In McNally v. Hill, supra, 293 U.S. at pages 138, 139, 55 S.Ct. at page 27, 79 L.Ed. 238, Mr. Justice (now Chief Justice) Stone said: "Considerations which have led this Court to hold that habeas corpus may not be used as a writ of error to correct an erroneous judgment of conviction of crime, but may be resorted to only where the judgment is void because the court was without jurisdiction to render it, Ex parte Watkins, supra, [3 Pet.] 203, [ 7 L.Ed. 650;] Knewel v. Egan, 268 U.S. 442, 445, 447, [ 45 S.Ct. 522, 69 L.Ed. 1036,] lead to the like conclusion where the prisoner is lawfully detained under a sentence which is invalid in part. Habeas corpus may not be used to modify or revise the judgment of conviction. Harlan v. McGourin, 218 U.S. 442, [ 31 S.Ct. 44, 54 L.Ed. 1101, 21 Ann.Cas. 849;] United States v.

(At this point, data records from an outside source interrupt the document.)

H 7.208 10.316 0.02
N 10.156 1.23 0.442
N 0.028 6.622 0.554
N 9.181 4.395 0.684
N 6.989 1.964 0.81
N 3.835 2.71 0.837
N 0.759 3.557 0.835
N 6.125 4.978 0.758
N 2.164 8.853 0.817
N 10.531 9.628 0.788
N 4.299 11.09 0.783
N 1.682 0.431 0.851
N 3.055 5.768 0.878
N 8.3 7.351 0.94
N 5.256 8.076 0.884
N 7.407 10.405 1.008
Ga 8.737 2.491 1.226
Ga 0.395 1.675 1.342
Ga 1.786 7.026 1.333
Ga 10.132 7.828 1.328
Ga 9.219 10.976 1.281
Ga 6.517 0.273 1.436
Ga 3.374 0.9 1.439
Ga 5.683 3.171 1.387
Ga 2.577 4.072 1.448
Ga 10.947 4.861 1.395
Ga 7.838 5.545 1.433
Ga 4.755 6.258 1.391
Ga 0.841 10.178 1.352
Ga 6.985 8.619 1.531
Ga 3.911 9.338 1.475
N 0.349 1.729 3.338
N 8.791 2.495 3.268
N 10.963 4.811 3.332
N 1.702 7.087 3.344
N 10.097 7.838 3.348
N 9.207 10.938 3.286
N 6.527 0.19 3.401
N 3.469 0.941 3.403
N 5.646 3.251 3.362
N 2.565 3.993 3.403
N 7.865 5.529 3.369
N 4.815 6.313 3.377
N 3.899 9.361 3.406
N 0.815 10.118 3.351
N 6.984 8.615 3.453
Ga 7.006 1.99 3.933
Ga 3.03 5.793 3.95
Ga -0.024 6.563 3.939
Ga 8.299 7.314 3.935
Ga 10.529 9.678 3.9
Ga 1.682 0.447 3.963
Ga 10.084 1.234 3.975
Ga 3.896 2.725 4.007
Ga 0.805 3.49 3.976
Ga 9.204 4.25 3.954
Ga 6.087 5.014 3.994
Ga 5.21 8.079 4.034
Ga 2.119 8.861 3.999
Ga 7.447 10.429 3.984
Ga 4.339 11.153 4.038
N 7.003 1.978 5.922
N 0.808 3.494 5.948
N 9.211 4.264 5.925
N 3.02 5.794 5.938
N 8.307 7.326 5.948
N 10.525 9.647 5.939
N 1.681 0.438 5.962
N 10.089 1.207 5.962
N 3.895 2.733 5.97
N 6.106 5.021 5.95
N -0.051 6.552 5.959
N 5.216 8.091 5.984
N 2.119 8.871 5.968
N 7.456 10.409 5.958
N 4.342 11.152 5.994
Ga 10.092 7.846 6.139
Ga 7.869 5.516 6.522
Ga 6.978 8.638 6.541
Ga 6.554 0.207 6.585
Ga 3.446 0.957 6.598
Ga 0.378 1.716 6.604
Ga 8.752 2.477 6.563
Ga 5.665 3.227 6.566
Ga 2.577 4.011 6.579
Ga 10.973 4.749 6.554
Ga 4.783 6.291 6.571
Ga 1.736 7.082 6.558
Ga 3.887 9.374 6.593
Ga 0.811 10.142 6.608
Ga 9.204 10.907 6.603
N 8.747 2.503 8.528
N 5.661 3.218 8.527
N 10.985 4.757 8.521
N 7.875 5.537 8.473
N 4.806 6.289 8.532
N 1.743 7.097 8.515
N 6.977 8.649 8.5
N 3.867 9.365 8.541
N 6.555 0.185 8.558
N 3.456 0.961 8.563
N 0.383 1.703 8.594
N 2.576 4.013 8.553
N 0.796 10.123 8.603
N 9.216 10.89 8.587
Ga 9.198 4.285 9.145
Ga 5.171 8.095 9.143
Ga 10.064 1.277 9.207
Ga 6.984 1.97 9.193
Ga 3.902 2.74 9.22
Ga 6.09 4.968 9.163
Ga 3.069 5.77 9.203
Ga 0.214 6.333 9.234
Ga 7.973 7.247 9.207
Ga 7.436 10.412 9.226
Ga 4.327 11.142 9.183
Ga 1.752 0.47 9.291
Ga 0.863 3.454 9.258
Ga 2.137 8.865 9.259
Ga 10.64 10.089 9.525
N -0.06 6.643 11.042
N 8.362 7.392 11.011
N 10.058 1.244 11.141
N 9.2 4.347 11.052
N 6.148 4.989 11.102
N 3.007 5.805 11.138
N 5.253 8.052 11.068
N 4.279 11.097 11.114
N 6.993 1.97 11.153
N 3.898 2.76 11.167
N 0.828 3.529 11.239
N 2.151 8.839 11.196
N 7.434 10.408 11.178
N 1.714 0.425 11.254
N 10.561 9.792 11.403
Ga 6.465 0.175 11.739
Ga 8.764 2.569 11.717
Ga 10.952 4.845 11.696
Ga 4.803 6.256 11.723
Ga 10.104 7.92 11.736
Ga 6.986 8.618 11.734
Ga 5.665 3.214 11.802
Ga 7.871 5.604 11.751
Ga 3.947 9.294 11.782
Ga 3.489 0.97 11.881
Ga 0.352 1.706 11.871
Ga 2.613 4.049 11.947
Ga 1.708 7.063 11.853
Ga 9.085 11.048 11.982
Ga 0.988 10.123 12.097
H 3.665 1.094 13.445
H 0.217 1.487 13.398
N 6.113 0.023 13.563
N 8.957 2.956 13.554
N 10.807 5.205 13.592
N 8.097 5.78 13.634
N 5.026 6.101 13.601
N 10.005 7.819 13.61
N 6.993 8.272 13.586
N 1.407 7.136 13.741
N 4.072 8.686 13.745
N 2.958 4.286 13.8
N 5.588 3.135 13.869
N 9.043 -0.01 13.952
H -0.005 4.537 14.031
N 1.584 9.819 13.975
H 6.559 3.389 14.09
Si 9.161 4.575 14.103
H 4.276 9.616 14.148
Si 8.411 7.427 14.165
Si 5.503 7.606 14.212
Si -0.208 6.842 14.283
Si 4.563 4.65 14.372
H 0.463 2.649 14.471
Si 2.4 8.335 14.506
H 9.343 10.971 14.523
Si 5.627 1.343 14.624
Si 6.968 11.18 14.641
Si 8.852 1.731 14.738
N 0.557 3.412 15.142
N 7.28 1.38 15.3
Si 2.183 3.908 15.278
Si 0.902 10.603 15.272
N 1.528 0.809 15.506
N 10.675 10.643 15.679
N 3.382 2.74 15.841
N 9.214 4.325 15.76
N 4.669 0.461 15.909
N 10.118 1.839 15.912
N 5.705 7.647 15.91
N 8.481 7.865 15.854
N 6.595 10.168 15.929
N -0.383 6.792 16.015
N 4.718 4.835 16.092
Si 10.631 3.461 16.189
N 2.816 8.038 16.173
Si -0.091 0.801 16.3
Si 3.028 1.18 16.285
H 9.038 5.1 16.388
N 1.96 5.261 16.393
Si 7.048 8.587 16.458
Si 9.811 7.583 16.912
Si 4.386 7.923 16.915
N 1.294 10.018 16.896
Si 5.279 10.861 16.938
Si 4.547 3.341 16.993
H 6.45 2.079 17.094
Si 3.451 5.394 17.211
Si 0.511 5.751 17.165
Si -0.361 10.19 17.308
N 4.253 9.573 17.532
N 11.09 4.21 17.622
Si 2.517 9.166 17.619
N 5.702 2.361 17.731
H 6.816 6.037 17.842
N 2.595 1.352 17.926
N 10.305 8.91 17.947
N -0.136 0.309 18.009
N 9.402 6.425 18.089
N 4.071 6.696 18.108
N 6.858 0.114 18.179
N 3.496 3.999 18.198
N 7.092 8.761 18.161
H 2.062 0.605 18.346
N 0.61 6.748 18.592
H 8.732 2.139 18.694
Si 7.93 5.982 18.802
Si 2.675 2.727 18.941
Si 7.378 10.356 18.893
N 9.654 2.2 19.119
Si 10.069 3.88 19.064
Si 5.914 1.266 19.164
N 8.363 4.418 19.342
N 2.113 8.846 19.343
Si 10.366 0.678 19.423
Si 10.571 6.506 19.378
N 8.985 10.666 19.508
Si 6.507 8.116 19.729
Si 10.114 9.29 19.656
Si 4.283 6.269 19.836
Si 1.611 7.263 19.95
N 4.982 -0.081 19.958
N 1.305 3.022 19.971
N 3.826 2.287 20.114
N 10.937 4.974 20.085
N 5.433 4.893 20.174
N 2.57 5.854 20.277
N 7.502 6.851 20.255
N 9.901 7.763 20.324
N 4.898 7.916 20.28
N 6.647 9.744 20.327
N 6.409 2.462 20.38
Si 7.12 4.029 20.438
N 2.147 0.312 20.507
Si 1.136 4.649 20.617
N -0.024 9.88 20.609
Si 1.72 10.058 20.592
Si 3.78 0.73 20.796
Si 4.901 3.357 20.758
Si 4.785 9.723 20.811
N 10.993 0.929 21.137
Si 1.135 1.589 21.054
H -0.384 10.694 21.125
Si 8.695 7.366 21.476
H 0.168 8.23 21.529
N 0.708 7.365 21.571
N 3.139 9.866 21.687
Si 7.266 10.084 21.924
N 8.366 0.278 22.144
N 7.363 4.298 22.178
N 0.781 4.824 22.331
N 8.209 8.735 22.343
H 7.555 0.831 22.446
N 4.513 3.632 22.415
N 9.548 6.021 22.373
N 5.535 10.136 22.417
N 4.08 0.933 22.476
Si 9.803 1.255 22.481
N 1.675 2.289 22.542
N 10.12 3.028 22.521
H 5.491 6.126 22.567
Si -0.163 6.23 22.639
Si 8.969 4.39 22.828
Si 5.783 4.723 22.928
Si 3.426 2.4 23.039
Si 0.381 3.343 23.035
Si 4.052 10.821 22.955
H 1.935 8.628 23.723
H 10.156 9.374 23.695
H 4.999 7.91 23.792
H 7.963 7.29 23.856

Pridgeon, 153 U.S. 48, 63, [ 14 S.Ct. 746, 38 L.Ed. 631.] Even when void, its operation may be stayed by habeas corpus only through the exercise of the authority of the court to remove the prisoner from custody. That authority cannot be exercised where the custody is lawful."
It was decided in this circuit many years ago that a sentence of imprisonment to commence upon the expiration of a preceding sentence is not uncertain because Acts of Congress granted "good-time" credit on their sentences to convicts chargeable with no misconduct during incarceration. Howard v. United States, 6 Cir., 75 F. 986, 34 L.R.A. 509.
Where a petitioner for a writ of habeas corpus urged that the designation of jail sentences instead of penitentiary sentences had deprived him of certain good-conduct credits and parole rights, the Court of Appeals for the Ninth Circuit held that, the sentences being within the lawful discretion of the district court, the fact that a different form of sentence would have given the petitioner the advantages mentioned was not pertinent to the review. Roselle v. Breshears, 9 Cir., 35 F.2d 934, 935. So the argument of appellant, built upon the hypothesis of his deprival of the benefit of good-behavior credits upon his term of imprisonment, must also fall. Biddle v. Hall, 8 Cir., 15 F.2d 840, cited by appellant, is not in point.
The motion in arrest of judgment is so lacking in merit as to be undeserving of discussion.
The order of the District Court denying appellant relief under his petition for a writ of habeas corpus and overruling his motion in arrest of judgment is affirmed.